Quasi Resonant Zero Current Switching Modified Boost Converter

(QRZCSMBC)

FELIX A. HIMMELSTOSS

Faculty of Electronic Engineering and Entrepreneurship,

University of Applied Sciences Technikum Wien,

Hoechstaedtplatz 6, 1200 Vienna,

AUSTRIA

Abstract: - The inrush current of the Boost converter can reach high values when attached to a stable input

source like a car battery or a battery buffered micro-grid. To avoid the inrush current, a modification of the

converter by placing the capacitor between the output and input can be done. To reduce the switching losses,

the quasi resonant zero current switching QRZCS concept is used.

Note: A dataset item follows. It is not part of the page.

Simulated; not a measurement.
{"formula": "C24H28N2O6", "space_group": "P-1", "property": "band gap", "method": {"name": "HSE06, without phonons or spin–orbit coupling, but for the values that name the coupling", "program": "dft", "known_error": ""}, "notes": ["Coordinates of k are in the reciprocal axes of the conventional cell."], "structure": {"cell": {"a": 6.955, "b": 8.921, "c": 9.351, "alpha": 100.52, "beta": 101.96, "gamma": 107.99}, "sites": [["C", "2i", 0.0477, 0.4841, 0.1482], ["C", "2i", 0.125, 0.6345, 0.9638], ["C", "2i", 0.1727, 0.618, 0.1107], ["C", "2i", 0.1877, 0.8839, 0.5942], ["C", "2i", 0.2303, 0.1338, 0.7786], ["C", "2i", 0.2405, 0.0643, 0.635], ["C", "2i", 0.2747, 0.2995, 0.8312], ["C", "2i", 0.2951, 0.1681, 0.5409], ["C", "2i", 0.33, 0.3999, 0.7374], ["C", "2i", 0.3398, 0.3356, 0.5936], ["C", "2i", 0.3458, 0.0918, 0.1563], ["C", "2i", 0.3653, 0.2026, 0.305], ["H", "2i", -0.0017, 0.3743, 0.3069], ["H", "2i", 0.1465, 0.6862, 0.4246], ["H", "2i", 0.1844, 0.0507, 0.8468], ["H", "2i", 0.1816, 0.0135, 0.1], ["H", "2i", 0.2223, 0.739, 0.9351], ["H", "2i", 0.2171, 0.8754, 0.3823], ["H", "2i", 0.2641, 0.3505, 0.9425], ["H", "2i", 0.2662, 0.2759, 0.2897], ["H", "2i", 0.3093, 0.7086, 0.1968], ["H", "2i", 0.363, 0.5299, 0.7761], ["H", "2i", 0.3767, 0.4147, 0.5206], ["H", "2i", 0.4038, 0.1657, 0.0826], ["H", "2i", 0.4394, 0.0149, 0.1724], ["H", "2i", 0.5288, 0.2839, 0.3612], ["O", "2i", 0.0967, 0.4761, 0.2951], ["O", "2i", 0.1445, 0.8067, 0.6892], ["O", "2i", 0.2975, 0.0994, 0.4001], ["N", "2i", 0.1914, 0.8099, 0.4582]], "relaxed_in": "r²SCAN+rVV10", "starting_structure": "a measured one from the Crystallography Open Database"}, "values": {"band_gap_eV": 3.56, "gap_type": "indirect", "valence_top_at": "zone-boundary point k = (0, 0, 0.5)", "conduction_bottom_at": "zone-boundary point k = (0.5, 0, 0)", "least_direct_gap_eV": 3.61, "least_direct_gap_at": "zone-boundary point k = (0, 0, 0.5)", "band_gap_with_spin_orbit_eV": 3.56}, "ground_state": {"method": "r²SCAN+rVV10", "program": "dft", "energy_above_hull_meV_per_atom": 159, "band_gap_eV": 2.73, "magnetic_order": "none"}, "notes_on_the_results": {"notes": ["Spin–orbit coupling doesn't change the gap in r²SCAN on this structure, and so is taken not to change HSE06's.", "The remaining notes are on the crystal's structure and ground state.", "Its volume ends 9% smaller than in the measured structure from which it began. The calculation leaves out thermal and zero-point expansion."]}, "run_times": {"this_property": ["HSE06 single point with band energies (60 atoms, 24 k-points, bands at 4 k-points): 42 s on 32 vCPUs (Intel Xeon).", "r²SCAN single point, 2 runs (60 atoms): 9 s (24 k-points) and 15 s (84 k-points) on 16 vCPUs (AMD EPYC).", "r²SCAN single point with band energies, 2 runs (60 atoms, 24 k-points): 12 s (bands at 29 k-points) and 23 s (bands at 86 k-points) on 16 vCPUs (AMD EPYC).", "r²SCAN+SOC single point with band energies (60 atoms, 24 k-points, with a search for the band edges over many further k-points): 28 s on 16 vCPUs (AMD EPYC).", "Together these used 46 vCPU-minutes.", "Of these, the runs added for a study of the band edges with spin–orbit coupling (methods run: r²SCAN, r²SCAN+SOC) used 23 vCPU-minutes.", "A calculation may also rest on runs that weren't added for it."]}}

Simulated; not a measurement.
{"formula": "Mg8Au3Sn2", "space_group": "Cmmm", "property": "electric field gradients and quadrupole couplings", "method": {"name": "r²SCAN", "program": "dft", "known_error": "In our tests on 74 crystals, 83 quadrupole couplings of various elements lay typically 10% from the measured ones, and within 25% four times in five, though small ones can be far off."}, "notes": ["The gradients are for atoms at rest. Vzz is the tensor's principal value of largest size. A coupling is the size of eQVzz/h, for the isotope's tabulated quadrupole moment Q (Stone, IAEA, INDC(NDS)-0833, 2021). A site's number counts its element's sites in the structure's order. The gradients are calculated with harder PAW data than usual, which can change the gradients at elements other than Au by about a tenth.", "Spin–orbit coupling is left out, which can move the gradients at and beside Au and Sn. In our tests it moved some heavy elements' by next to nothing, and Bi's in Bi₂Se₃ by over half."], "caution": "Some of these results are doubtful; see the notes after them.", "structure": {"cell": {"a": 9.21, "b": 13.65, "c": 4.606}, "sites": [["Mg", "4i", 0, 0.1131, 0], ["Mg", "4i", 0, 0.3758, 0], ["Mg", "8q", 0.2485, 0.3808, 0.5], ["Au", "2c", 0.5, 0, 0.5], ["Au", "4g", 0.2535, 0, 0], ["Sn", "4j", 0, 0.2422, 0.5]], "relaxed_in": "r²SCAN", "starting_structure": "a calculated one from the Alexandria database"}, "values": {"sites": {"Mg1": {"Vzz_1e21_V_per_m2": -0.65, "asymmetry": 0.14, "isotope": "25Mg", "quadrupole_coupling_size_MHz": 3.11, "highest_NQR_line_MHz": 0.93}, "Mg2": {"Vzz_1e21_V_per_m2": 0.69, "asymmetry": 0.93, "isotope": "25Mg", "quadrupole_coupling_size_MHz": 3.34, "highest_NQR_line_MHz": 0.893}, "Mg3": {"Vzz_1e21_V_per_m2": -0.98, "asymmetry": 0.88, "isotope": "25Mg", "quadrupole_coupling_size_MHz": 4.73, "highest_NQR_line_MHz": 1.28}, "Sn": {"Vzz_1e21_V_per_m2": 9.96, "asymmetry": 0.06}}}, "ground_state": {"method": "r²SCAN", "program": "dft", "energy_above_hull_meV_per_atom": 61, "magnetic_order": "none"}, "notes_on_the_results": {"notes": ["At Au2, a coarser mesh of k-points changes the gradient by 15%.", "By Löwdin's projections, Au1's d orbitals hold 9.82 electrons, and dxy + dx²−y² − (dxz + dyz)/2 − dz² is −0.01, with z along the axis of Vzz; Au2's d orbitals hold 9.84 electrons, and dxy + dx²−y² − (dxz + dyz)/2 − dz² is 0.00, with z along the axis of Vzz. These counts move charge from anions to cations, so they compare only between sites with like neighbours, and to about 0.03 electron. A positive imbalance makes Vzz more positive, but uneven p orbitals, which aren't counted, often outweigh it.", "At Mg1, Mg2, Mg3 and Sn, a coarser mesh of k-points may change the gradient by up to a quarter, or by 0.04 × 10²¹ V/m² where it is small.", "Where the asymmetry is near 1, Vzz's sign and axis say little."]}, "run_times": {"this_property": ["r²SCAN single point with electric field gradients, 2 runs (13 atoms, 800 eV cutoff): 22 s (324 k-points) and 33 s (672 k-points) on 16 vCPUs (AMD EPYC).", "r²SCAN single point (13 atoms, 324 k-points): 15 s on 16 vCPUs (AMD EPYC).", "Together these used 19 vCPU-minutes."]}}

The active switch of the converter has a

constant on-time and a variable off-time or frequency. The inrush current is studied and the function of the

QRZCS converter is treated with the help of mathematical descriptions and with the uZi diagram. LTSpice

simulations are used to prove the considerations.

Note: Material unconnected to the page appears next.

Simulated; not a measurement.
{"formula": "Zr3TiC2Se2", "space_group": "P3m1", "property": "electric field gradients and quadrupole couplings", "method": {"name": "r²SCAN", "program": "dft", "known_error": "In our tests on 74 crystals, 83 quadrupole couplings of various elements lay typically 10% from the measured ones, and within 25% four times in five, though small ones can be far off."}, "notes": ["The gradients are for atoms at rest. Vzz is the tensor's principal value of largest size. A coupling is the size of eQVzz/h, for the isotope's tabulated quadrupole moment Q (Stone, IAEA, INDC(NDS)-0833, 2021). A site's number counts its element's sites in the structure's order."], "structure": {"cell": {"a": 3.434, "c": 12.335}, "sites": [["Zr", "1a", 0, 0, 0], ["Zr", "1a", 0, 0, 0.3173], ["Zr", "1b", "1/3", "2/3", 0.515], ["Ti", "1b", "1/3", "2/3", 0.8174], ["C", "1c", "2/3", "1/3", 0.416], ["C", "1c", "2/3", "1/3", 0.9013], ["Se", "1a", 0, 0, 0.6732], ["Se", "1b", "1/3", "2/3", 0.159]], "relaxed_in": "r²SCAN", "starting_structure": "a calculated one from the Open Quantum Materials Database"}, "values": {"sites": {"Zr1": {"Vzz_1e21_V_per_m2": 2.29, "asymmetry": 0.0, "isotope": "91Zr", "quadrupole_coupling_size_MHz": 9.73, "highest_NQR_line_MHz": 2.92}, "Zr2": {"Vzz_1e21_V_per_m2": 1.61, "asymmetry": 0.0, "isotope": "91Zr", "quadrupole_coupling_size_MHz": 6.85, "highest_NQR_line_MHz": 2.05}, "Zr3": {"Vzz_1e21_V_per_m2": 1.46, "asymmetry": 0.0, "isotope": "91Zr", "quadrupole_coupling_size_MHz": 6.19, "highest_NQR_line_MHz": 1.86}, "Ti": {"Vzz_1e21_V_per_m2": 0.72, "asymmetry": 0.0, "Vzz_axis": "along c", "isotope": "49Ti", "quadrupole_coupling_size_MHz": 4.33, "highest_NQR_line_MHz": 0.927}, "C1": {"Vzz_1e21_V_per_m2": 0.38, "asymmetry": 0.0}, "C2": {"Vzz_1e21_V_per_m2": 0.3, "asymmetry": 0.0}, "Se1": {"Vzz_1e21_V_per_m2": 5.55, "asymmetry": 0.0}, "Se2": {"Vzz_1e21_V_per_m2": 8.0, "asymmetry": 0.0}}}, "ground_state": {"method": "r²SCAN", "program": "dft", "energy_above_hull_meV_per_atom": 20, "magnetic_order": "none"}, "notes_on_the_results": {"notes": ["At Zr1, Zr2, Zr3, C1, C2, Se1 and Se2, a coarser mesh of k-points may change the gradient by up to a quarter, or by 0.04 × 10²¹ V/m² where it is small."]}, "run_times": {"this_property": ["r²SCAN single point with electric field gradients, 2 runs (8 atoms): 17 s (1,800 k-points) and 33 s (3,888 k-points) on 16 vCPUs (AMD EPYC)."]}}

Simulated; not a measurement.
{"formula": "Ga4Al2Sn", "space_group": "P-1", "property": "band gap", "method": {"name": "HSE06, without phonons or spin–orbit coupling", "program": "dft", "known_error": "In our tests HSE06 closed several narrow gaps, of up to 0.3 eV, and an optical one of 0.75 eV. A zero can also be false where the real crystal has a lower symmetry."}, "notes": ["The remaining notes are on the crystal's structure and ground state.", "r²SCAN puts grey tin, the reference for Sn, about 0.1 eV per atom too far below white tin, the metal (against the real difference in Mehl et al., arXiv:2010.07168). So a metal's formation energy can be about 0.1 eV too high for each Sn atom, as our fit to measured intermetallics also finds, with a wide scatter. That changes its energy above the hull only where elemental Sn is a competing phase."], "structure": {"cell": {"a": 5.372, "b": 5.469, "c": 5.581, "alpha": 68.08, "beta": 65.94, "gamma": 65.55}, "sites": [["Ga", "2i", 0.2862, 1.0014, 0.4172], ["Ga", "2i", 0.2971, 0.4098, 0.9899], ["Al", "2i", 0.2576, 0.4919, 0.4889], ["Sn", "1a", 0, 0, 0]], "relaxed_in": "r²SCAN", "starting_structure": "a calculated one from the Alexandria database"}, "values": {"band_gap_eV": 0.0, "band_gap_with_spin_orbit_eV": null}, "ground_state": {"method": "r²SCAN", "program": "dft", "energy_above_hull_meV_per_atom": 145, "band_gap_eV": 0.0, "band_gap_with_spin_orbit_eV": 0.0, "magnetic_order": "none"}, "notes_on_the_results": {"notes": ["HSE06 with spin–orbit coupling wasn't run, since so plain a metal would have no gap with it either."]}, "run_times": {"this_property": ["HSE06 single point with band energies (7 atoms, 5×5×5 k-mesh, bands at 11 k-points): 20 s on 16 vCPUs (AMD EPYC)."]}}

Key-Words: - DC/DC converter, modified Boost converter, inrush current, zero current switching ZCS, uZi

diagram, LTSpice simulations

Received: April 21, 2022. Revised: March 15, 2023. Accepted: April 16, 2023. Published: May 26, 2023.

1 Introduction

When the capacitor of the Boost converter is not

connected between the output connectors, but

between the positive input and the positive output

connectors, we call this topology modified Boost

converter. A comprehensive study can be found in

[1]. This circuit (Fig. 1) has two interesting features.

First, the voltage stress at the capacitor is reduced

and second, the inrush current is avoided. The

disadvantage of the converter is the fact that

changes in the input voltage effect immediately the

output voltage. The converter is therefore useful

when a stable input voltage is available, like a

battery buffered micro-grid. In this study, the inrush

current of the modified and of the normal Boost

converters are compared and the modified converter

is extended to a zero current switching ZCS quasi

resonant QR converter. The basic studies on quasi-

resonant DC/DC converters go back to [2], [3]. The

concept was applied to many topologies (c.f. e.g.,

[4], [5], [6], [7], [8], and there cited references), but

not as we know to the modified Boost converter.

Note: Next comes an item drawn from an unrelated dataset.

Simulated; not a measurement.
{"formula": "CaAl2Te4", "space_group": "Cccm", "property": "spin–orbit splittings at the band edges", "method": {"name": "r²SCAN with spin–orbit coupling", "program": "dft", "known_error": "In our tests on 11 semiconductors with no atom heavier than tellurium, r²SCAN's split-off energies were typically 5% under the measured ones (in Carrier and Wei, arXiv:cond-mat/0403409), while its gaps are usually too narrow, and its spin splittings have had only one test against measurement (Sakano et al., arXiv:1205.3005)."}, "notes": ["The bands, and so the gap, were made self-consistent with spin–orbit coupling, with no atom moved.", "The crystal has an inversion, which with time reversal keeps every level twofold, so no band's spins are split.", "Coordinates of k are in the reciprocal axes of the conventional cell.", "The remaining notes are on the crystal's structure and ground state.", "The gap in r²SCAN+rVV10 is typically 20 to 30% too narrow, by our tests.", "With spin–orbit coupling a gap in r²SCAN+rVV10 is usually too narrow, so it needn't be nearer the real one than the gap without."], "values": {"r²SCAN_gap_without_the_coupling_eV": 1.78, "r²SCAN_gap_with_the_coupling_eV": 1.66, "valence_top_at": "near k = (0, 0, 0.42)", "conduction_bottom_at": "zone-boundary point k = (0, 1, 0)", "valence_spin_splitting_meV": 0, "valence_spin_splitting_coefficient_α_eV_Å": 0, "conduction_spin_splitting_meV": 0, "conduction_spin_splitting_coefficient_α_eV_Å": 0}, "structure": {"cell": {"a": 6.725, "b": 11.442, "c": 11.448}, "sites": [["Ca", "4a", 0, 0, 0.25], ["Al", "8l", 0.0013, 0.2594, 0], ["Te", "8k", 0.25, 0.25, 0.1769], ["Te", "8l", 0.2346, 0.9262, 0]], "relaxed_in": "r²SCAN+rVV10", "starting_structure": "a calculated one from the Alexandria database"}, "ground_state": {"method": "r²SCAN+rVV10", "program": "dft", "energy_above_hull_meV_per_atom": 8, "magnetic_order": "none"}, "notes_on_the_results": {"notes": ["Without the coupling, neither edge is a threefold level that lies clear of the other bands, so no split-off energy is given."]}, "run_times": {"this_property": ["r²SCAN single point, 2 runs (14 atoms): 14 s (24 k-points) and 20 s (108 k-points) on 4 vCPUs (AMD EPYC).", "r²SCAN single point with band energies (14 atoms, 24 k-points, bands at 45 k-points): 10 s on 16 vCPUs (AMD EPYC).", "r²SCAN single point with band energies, 2 runs (14 atoms, 24 k-points): 19 s (bands at 19 k-points) and 26 s (bands at 17 k-points) on 4 vCPUs (AMD EPYC).", "r²SCAN+SOC single point with band energies (14 atoms, 24 k-points, with a search for the band edges over many further k-points): 20 s on 16 vCPUs (AMD EPYC).", "Together these used 13 vCPU-minutes."]}}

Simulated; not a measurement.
{"formula": "Ca3Pd4Si2", "space_group": "C2/m", "property": "orbital make-up of the electronic states", "method": {"name": "r²SCAN, with Löwdin's projections of the states", "program": "our DFT code", "known_error": "In our tests on 61 crystals, our DFT code and VASP agreed within 0.05 eV on a centre and 1 point on a share nine times in ten, but another choice of orbitals often changes a share by 10 to 60% of itself, and typically moves a centre by 0.1 eV, or by 0.3 for an early metal's d and 0.7 for a metal's p."}, "notes": ["Our DFT code projects the states on free atoms' orbitals, made orthogonal by Löwdin's method, and our own script averages over energy, so counts and shares are approximate.", "A shell's centre is the mean energy of the middle 80% of its filled states, over all its element's atoms, and its marks are the means around their 10% and 90% points. Its count includes its share of the bonds, so a formally empty shell has one too.", "Energies are from the Fermi level, and states are counted down to −12 eV, or −17 for Si 3p. A shell may have gaps between its marks, so its centre is a mean and needn't be a level. Weight in a distant band can pull a mark far out, and the centre too.", "Densities of states are of both spins, and are converged to about 5%, except beside narrow peaks and in dips. Those at the Fermi level are averaged over about 0.1 eV, so beside a steep edge they take in its tail.", "The rest of the states lies in shells that aren't named, such as most elements' outer s, or in no orbital, as between the atoms. Most metals' empty p shells aren't projected on, so their neighbours' counts and shares take in part of that weight.", "The empty d shell of Ca is projected on for the shares, and not for the counts.", "The d shell of Ca is wide enough to take in part of the neighbours' states, so its weight at the Fermi level can be too high."], "structure": {"cell": {"a": 10.842, "b": 4.192, "c": 8.8, "beta": 111.92}, "sites": [["Ca", "2a", 0, 0, 0], ["Ca", "4i", 0.3768, 0, 0.3033], ["Pd", "4i", 0.153, 0, 0.433], ["Pd", "4i", 0.2829, 0, 0.9247], ["Si", "4i", 0.3431, 0, 0.6951]], "relaxed_in": "r²SCAN", "starting_structure": "a calculated one from the Alexandria database"}, "values": {"filled_shells": {"Pd 4d": {"electrons_per_atom": 9.5, "centre_eV": -3.42, "lower_mark_eV": -4.9, "upper_mark_eV": -2.1}, "Si 3p": {"electrons_per_atom": 3.2, "centre_eV": -3.13, "lower_mark_eV": -5.3, "upper_mark_eV": -0.5}}, "states_at_the_fermi_level_per_eV_per_atom": 0.45, "mean_states_per_eV_per_atom_in_ranges_from_the_fermi_level": {"−1.5 to 0 eV": 0.41, "−0.3 to 0 eV": 0.42, "0 to 0.3 eV": 0.45, "0 to 1.5 eV": 0.46}, "shares_at_the_fermi_level_percent": {"Si 3p": 35, "Pd 4d": 22, "Ca 3d": 22, "the rest": 22}, "states_at_the_fermi_level_per_eV_per_atom_of_its_element": {"Ca 3d": 0.29, "Pd 4d": 0.22, "Si 3p": 0.7}}, "ground_state": {"method": "r²SCAN", "program": "our DFT code", "energy_above_hull_meV_per_atom": 74, "magnetic_order": "none"}, "notes_on_the_results": {"notes": ["Within 1.5 eV of the Fermi level the density of states, per eV and atom and averaged over about 0.1 eV, is highest (0.52) at +0.60 eV. Within 1.5 eV of the Fermi level it is lowest (0.33) at the upper end of that range."]}, "run_times": {"this_property": ["Our DFT code, r²SCAN single point with density of states, 2 runs (9 atoms, 10×10×10 k-mesh, 18×18×18 k-mesh for the density of states): 2.4 to 3.1 min each on 16 vCPUs (Intel Xeon).", "Of these, the runs added for the analysis of the shells (methods run: r²SCAN) used 39 vCPU-minutes.", "Of these, the runs added for the analysis of the Fermi level (methods run: r²SCAN) used 50 vCPU-minutes.", "A calculation may also rest on runs that weren't added for it."]}}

The main idea of the ZCS is to avoid switching

losses by switching on and off the transistor with no

current. With an inductor in series to the switch, the

current starts at zero, when the transistor is turned

on. With the help of a resonance circuit, the current

through the switch reaches zero within a predefined

time interval, and now the transistor is turned off

again with zero losses.

Fig. 1: Modified Boost converter

2 Inrush Current

The inrush current of a converter used on a stable

supply can lead to high current and to saturation of

the magnetic devices.

2.1 Inrush Current of the Boost Converter

The inrush current of the normal Boost converter

(Fig. 2) is very high when applied to a battery or a

battery stabilized micro-grid. When the input

voltage is applied to the converter, the loop

consisting of U1, L, D, and the output is closed.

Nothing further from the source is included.